Throughout our marriage I have let my WH control everything. I had been doing ok except for the past 10 years when we had to move away across the country away from my family, quit working and went into deep depression.
Then BAM came the 2 years of prostitutes. I came out of that revelation in sheer panic. I could not take care of myself. I was like a baby. I can't work a computer, pay bills, do the basic things in order to survive on my own. I can't even drive without fear. Sooo, I decided to do something about it.
My WH is helping me do this. Out of guilt? Wanting to help me? Other motives? no sure, but I got myself into IC, am learning how to drive and took a few classes about the computer.
I am now in another part of the state taking a conference to become certified in my profession so I can get a job and make my own money and decide what I want to do with my life.
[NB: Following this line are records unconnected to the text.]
## monoclinic SnCSi<sub>6</sub> (space group Pm)
DFT (PBE) results
remark: doubtful: it includes the strain energy of another functional's geometry
E<sub>mix</sub> (ref. SnSi<sub>3</sub> and CSi<sub>3</sub>, both P3m1): 22.30 meV per atom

Computed values

## AlGaInN$_{3}$ (space group P2$_{1}$), (001) slab, 9.8 Å film
r2SCAN results
electron affinity: 4.30 eV

## Cs2HfCl6 (space group Fm-3m), (110) surface, 10.9 Å film
r2SCAN results
electron affinity: 2.96 eV

## PdF2-type MgF$_{2}$, (001) slab, 7.5 Å film
PBE0@PBE results
electron affinity: 2.03 eV

## Pb$_{3}$S$_{2}$Se (space group Imm2), (100) slab, 8.6 Å film
HSE06@PBE results
electron affinity: 3.43 eV

## HfO2, (001) film, about 8 Å thick, with Si for the outermost Hf
LDA results
electron affinity: 4.16 eV

## BiSbTe$_{2}$Se, 2D sheet
PBE+D3(BJ) results
remark: doubtful
electron affinity: 4.72 eV

## SnPbTe$_{2}$, (110)-oriented slab, about 10 Å thick ({100} on the underlying cubic axes), with Ge for the outermost Sn
PBE0@PBE results
electron affinity: 3.69 eV

## w-BN (space group P6$_{3}$mc), (11$\bar{2}$0) slab, 10.2 Å film
LDA results
electron affinity: 3.11 eV
measured: BN (cubic, F-43m): electron affinity -0.3 eV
DFT results

Rb2Pd3Se4 [Fddd, No. 70], +1% uniaxial strain along [010], other dimensions held / vdW-DF-C09 / computed E_g 0.9 eV
VAl [P-6m2], on the lattice of TiAl / PET-OMat-S (machine-learned potential) / softest optical mode frequency at q = 0 (negative if unstable) 179.5 1/cm
MnFe2Si [Fm-3m, No. 225] / LDA / cell volume per atom 10 Å3/atom; vs lab value: volume 10.92 Å³/atom (diffraction)
polar orthorhombic HfO2 [Pca2_1, No. 29], -2% biaxial strain in the (001) plane / SevenNet-0 (machine-learned potential) / energy relative to the unstrained structure 12.51 meV per atom / mean in-plane stress σ_∥ (positive = tensile) -9.050 GPa
ZrTiO4 [C2, No. 5] / PBEsol / conduction-band effective mass 1.16 m0
SnZnS2 [P-4m2] / PET-OMat-S (machine-learned potential) / cell volume per atom 26 Å3/atom
La4MgOS6 [P6_3mc, No. 186] / PBE0 / computed E_g^dir 4.654 eV
CaCl2-type CaBr2, -1.2% biaxial strain in the (100) plane / vdW-DF-cx (remark: without LO-TO splitting) / ω_max(Γ) 223 1/cm
Ti3VO8 [C2/m, No. 12], +3% uniaxial strain along [010] / PBE (remark: doubtful) / N(E) within ~0.4 eV of E_F 0.274 states/eV per atom / spin polarization near the Fermi level 89.84 %
AuScO2 [P3m1, No. 156] / PBE (remark: doubtful: it includes the strain energy of another functional's geometry) / formation energy from the elements -1.6 eV/atom
MnRhGe [P-62m, No. 189], -1% uniaxial strain along [1-100] / PBEsol / N(E) within ~0.2 eV of E_F 0.527 states/eV per atom / spin polarization near the Fermi level -39.54 % / largest atomic spin magnetic moment 3.470 μB / energy relative to the unstrained structure 0.667 meV per atom / stress along the uniaxial loading direction (positive for tension) -1.379 GPa
Ti2TaVC4 [C2/m, No. 12], -4.5% biaxial strain in the (001) plane / PBEsol / largest Ti–ligand distance in the first coordination shell 2.228 Å / out-of-plane strain ε_⊥ for the (001) orientation 2.668 %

{"formula": "A-type Pr2O3", "sg": "P-3m1", "xc": "HSE06 hybrid DFT", "average volume per atom [Å3/atom]": 15.9, "lab value": "Pr2O3 (P321): volume 15.40 Å³/atom (diffraction)"}
{"formula": "chalcopyrite ZnGeAs2", "sg": "I-42d", "xc": "r2SCAN meta-GGA", "single-crystal elastic constant C33 [GPa]": 110, "single-crystal elastic constant C44 [GPa]": 57.1, "single-crystal elastic constant C66 [GPa]": 55.9}
{"formula": "EuTiO3", "sg": "Pm-3m", "xc": "optB86b-vdW", "isotropic shear modulus [GPa]": 107, "polycrystalline Young's modulus E [GPa]": 269, "Poisson's ratio (polycrystalline average)": 0.262, "single-crystal elastic constant C11 [GPa]": 354, "single-crystal elastic constant C12 [GPa]": 106, "single-crystal elastic constant C13 [GPa]": 106, "lab value": "Young's modulus 280 GPa (from the resonant ultrasound elastic moduli of Li et al.), C11 307.2 GPa (cubic perovskite, single crystal, 288 K, resonant ultrasound spectroscopy), C12 107.1 GPa (at 288 K, by resonant ultrasound spectroscopy, on a single crystal)"}
{"formula": "brucite (Mg(OH)2)", "xc": "r²SCAN+D3", "formation energy [eV atom⁻¹]": -1.90, "lab value": "formation enthalpy -924.66 kJ/mol (298 K)"}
In the lab, BaO4S (barite, Pnma) shows a bulk modulus of 54.5 GPa (isotropic polycrystal average).
Task: estimate the r²SCAN+rVV10 result for BaO$_4$S (space group P4/nmm, no. 129).
Answer: bulk modulus 66 GPa

Q: What does DFT (r2SCAN) give for Mn$_3$B (manganese boride) (space group Cmcm, no. 63)?
A: The bulk modulus is 112 GPa.

Task: estimate the DFT (r2SCAN) result for Al2(CN2)3 (space group R-3c).
Answer: bulk modulus 113 GPa

Q: What does r²SCAN+U give for Li$_3$Fe$_2$O$_5$ (lithium iron oxide) (space group P$\bar{1}$, no. 2)?
A: The bulk modulus is 123 GPa.

Task: estimate the r²SCAN+rVV10 result for Mg$_3$S$_2$Te (space group Cmc2$_1$, no. 36).
Answer: bulk modulus 52 GPa

Task: estimate the DFT (r2SCAN) result for ZnMoN$_2$ (zinc molybdenum nitride) (space group R3m, no. 160).
Answer: bulk modulus 259 GPa

Q: What does DFT (r2SCAN) give for AlRbSiTe$_4$ (space group I222, no. 23)?
A: The bulk modulus is 12 GPa.

Task: estimate the DFT (r2SCAN) result for the Ti-Co compound TiCo$_8$ (space group I4/mmm, no. 139).
Answer: bulk modulus 195 GPa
First-principles data

- Hf3Zr3O10Se2 (Pc): r2SCAN+rVV10 bulk elastic modulus 185 GPa
- Sr5Cr2O7 (Immm): DFT-r2SCAN bulk elastic modulus 105 GPa
- SnIr2Te2S (P2_1): r2SCAN+rVV10 D_calc 10.67 g/cm3, decomposition energy ΔE_d (compound minus competing phases) -2 meV/atom, energy of cohesion 4.85 eV/atom
- K2NaLa2V3O12 (C2/c): DFT-r2SCAN bulk elastic modulus 41 GPa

Simulation summary

compound & system & method & remark & result \\
\hline
amorphous SiO2 with 4.1 OH per nm² & F atom (bonded to Ta; F-Ta 1.84 Å) of intact adsorbed TaF5, coverage 0.69 per nm² & PBEsol ΔSCF on r²SCAN+rVV10 geometries & not checked against measurements; one small patch, and a learned potential made the glass; the surface is metastable, as it has a lower form & F 1s XPS chemical shift with respect to the F atom of gas-phase TaF5 that is bound to Ta and lies 1.84 Å from its non-hydrogen neighbour -1.42 eV \\
hydroxylated monoclinic HfO2(-111), with 2.3 terminal OH and 2.3 bridging OH per nm² & F atom (bonded to C, and to Hf of the surface) of intact adsorbed CHF3, coverage 0.76 per nm² & r²SCAN ΔSCF on r²SCAN+rVV10 geometries & not checked against measurements & ΔBE(F 1s) vs. F bonded to C in CHF3(g) -1.19 eV; initial-state contribution to the F 1s core-level shift relative to F bonded to C in gas-phase CHF3 0.69 eV; final-state contribution to the F 1s core-level shift relative to F bonded to C in gas-phase CHF3 -1.88 eV \\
PBEsol+DMFT at 600 K run on CaLaV₂O₆ (calcium lanthanum vanadium oxide) in R32, No. 155, double counting: following, kelvin: 600 finished: magnetic ions' share of the states at the poorer edge of the gap by DMFT, taken as 0 if there is no gap or a wide band sets it = 0.0 %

DFT results

InN4Sc2Y (space group Cmmm, orthorhombic), -0.5% biaxial strain in the (001) plane by GGA-PBEsol → E_strained − E_unstrained 0.866 meV per atom, ⟨σ∥⟩ (tension positive) -2.050 GPa
Ga5PN3Sb (space group Imm2) by r²SCAN (remark: without LO-TO splitting) → maximum zone-center phonon frequency (no LO-TO splitting) 552 cm^-1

DFT results

| Crystal | Symmetry | Case | Theory | Remark | Result |
|---|---|---|---|---|---|
| Mo2O3 | R-3c, No. 167 | +1.5% [11-20] uniaxial strain | HSE12s | - | computed band gap Eg 0.00 eV |
| Sr3Ca3As4P2 | P-62m, No. 189 | - | DFT (PBEsol) | - | Hill shear modulus 28.00 GPa; Hill Young's modulus EH 70.50 GPa; elastic constant C11 84.38 GPa; elastic constant C12 33.82 GPa; elastic constant C13 28.99 GPa; elastic constant C33 86.01 GPa |
| AlB2P2Sb | P3m1, No. 156 | - | MVS | - | computed band gap Eg 0.63 eV |
| Sn3SSe5 | R3 | +2.4% shear strain between [1-100] and [11-20] | r2SCAN+D3(BJ) | - | total energy per atom referenced to zero strain 1.945 meV per atom; τ_shear 1.008 GPa |
| ScTaN2O | Pmc21 | - | MACE-MPA-0 (machine-learned potential) | - | lowest Γ-point phonon frequency excluding acoustic modes (imaginary reported as negative) 106.6 cm^-1 |
| Ta5Pd2 | I4/mmm, No. 139 | - | HSE06 hybrid DFT | - | formation enthalpy -0.30 eV/atom |
| SrLa2PbO6 | R-3, No. 148 | - | PBEsol0 | - | computed band gap Eg 4.57 eV |
| CdZn3Te4 | P3m1, No. 156 | - | r2SCAN+D3(BJ) | - | atomic volume 29.6 Å³ per atom |
| MnGeO3 | Pmma, No. 51 | - | r2SCAN+rVV10 | not the ground state | lowest Γ-point phonon frequency excluding acoustic modes (imaginary reported as negative) -30.45 cm^-1 |
| Ta2Mo | P4/mmm | - | DFT (PBEsol) | - | out-of-plane (c-axis) ρλ product 10.99 10⁻¹⁶ Ω m² |
| MgAl2SnAs4 | I-42m | - | r2SCAN meta-GGA | - | atomic volume 25.1 Å³ per atom |
| Zn3Cd | Pm-3m, No. 221 | - | DFT (PBEsol) | doubtful | average Fermi velocity 13.05 10⁵ m/s |
| Si3GeS8 | I-42m, No. 121 | - | HSE06+D3(BJ) | - | B0 39 GPa |
| MgZn4S4Te | R3m, No. 160 | - | MACE-MPA-0 (machine-learned potential) | - | lowest Γ-point phonon frequency excluding acoustic modes (imaginary reported as negative) 31.96 cm^-1 |
| Ca3PbSe4 | Pmmm, No. 47 | - | DFT (PBEsol) | - | atomic volume 26.2 Å³ per atom |
| Sr2CaF6 | Immm, No. 71 | - | r2SCAN meta-GGA | - | computed band gap Eg 7.65 eV |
DFT results

Formula & Symmetry & System & Functional & Volume [Å³/atom] \\
\hline
monoclinic Al$_2$Ga$_2$Se$_3$STe$_2$ & Pm & (2+2) SL & SevenNet-l3i5 (machine-learned potential) & 29.4 \\
tetragonal Ti$_2$MoCo & P4/mmm & - & MACE-MPA-0 (machine-learned potential) & 14.5 \\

Computed values

crystal  symmetry  lab value  method  result
nitronium nitrate (N2O5)  P63/mmc  formation enthalpy = -42 kJ/mol, or -0.0622 eV/atom (solid, 298 K)  r2SCAN+D4  E$_{form}$ -0.15 eV/atom
NbSSe  P6$_3$mc  -  DFT (PBEsol)  V/N 19.8 Å³ per atom
Al$_4$Au$_3$GeLi  Imm2  -  DFT (PBEsol)  V/N 18.2 Å³ per atom
PW$_3$  I$\bar{4}$2m  -  r2SCAN meta-GGA  V/N 14.5 Å³ per atom
BCTi$_2$  P$\bar{3}$m1  -  PBEsol, quasi-harmonic to first order  mean linear thermal expansivity at 300 K calculated with the PBEsol functional 4.9 10⁻⁶/K; linear thermal expansivity α averaged from 300 K to 1000 K using the PBEsol functional 6.5 10⁻⁶/K; PBEsol Grüneisen parameter γ at 300 K 1.00
Re2AlSi  P4/mmm  -  time-dependent r2SCAN  main peak position of the TDDFT energy-loss function 23.6 eV
O$_4$SiSn  Cmcm  -  HSE06 hybrid DFT  V/N 11.8 Å³ per atom
ilmenite-type NaNbO$_3$  R$\bar{3}$  -  r2SCAN meta-GGA  electronic part of the relative permittivity (ε$_{el}$) 3.74; min. optical phonon freq. 166 1/cm; highest optical phonon frequency for q → 0 including the nonanalytic term 812 1/cm; dielectric factor 1/ε∞ − 1/ε0 in the Fröhlich coupling 0.196
HgO$_3$V  P2$_1$/c  -  r2SCAN+rVV10  static relative permittivity 15.6
Pb$_2$SnSr  P4/mmm  -  DFT (PBEsol)  V/N 29.3 Å³ per atom
MoO$_3$  Cmcm  -  r2SCAN+rVV10  magnetic moment per atom 0.00 μ_B/atom
rhombohedral I$_3$Sb  R$\bar{3}$  density = 4.85 g/cm³  r2SCAN+D4  ρ$_{calc}$ 4.94 g/cm^3; decomposition energy (negative if stable) -119 meV per atom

Not my H, not my kids, but mine. I'm not going to neglect anybody, but just saying I want to have a choice in my life to stay or go or whatever.
My WH set it all up because I still don't know how to book flights, hotels, drive to the airport, you get my meaning. But I am here and I am scared. I haven't been on my own or out in the real world for 10 years.
I'm finding out that there are a lot of friendly people out there and that maybe, just maybe with time and practice and hard work, I can become independent.
But right now I am feeling scared and lonely to be on my own and I thought I would not be thinking about the prostitutes, but I am, why? There are triggers everywhere I look. I hate it.
Just wanted to let all of you know how hard a road this is for me, but I am proud of doing it.
Any obstacle stories you want to share?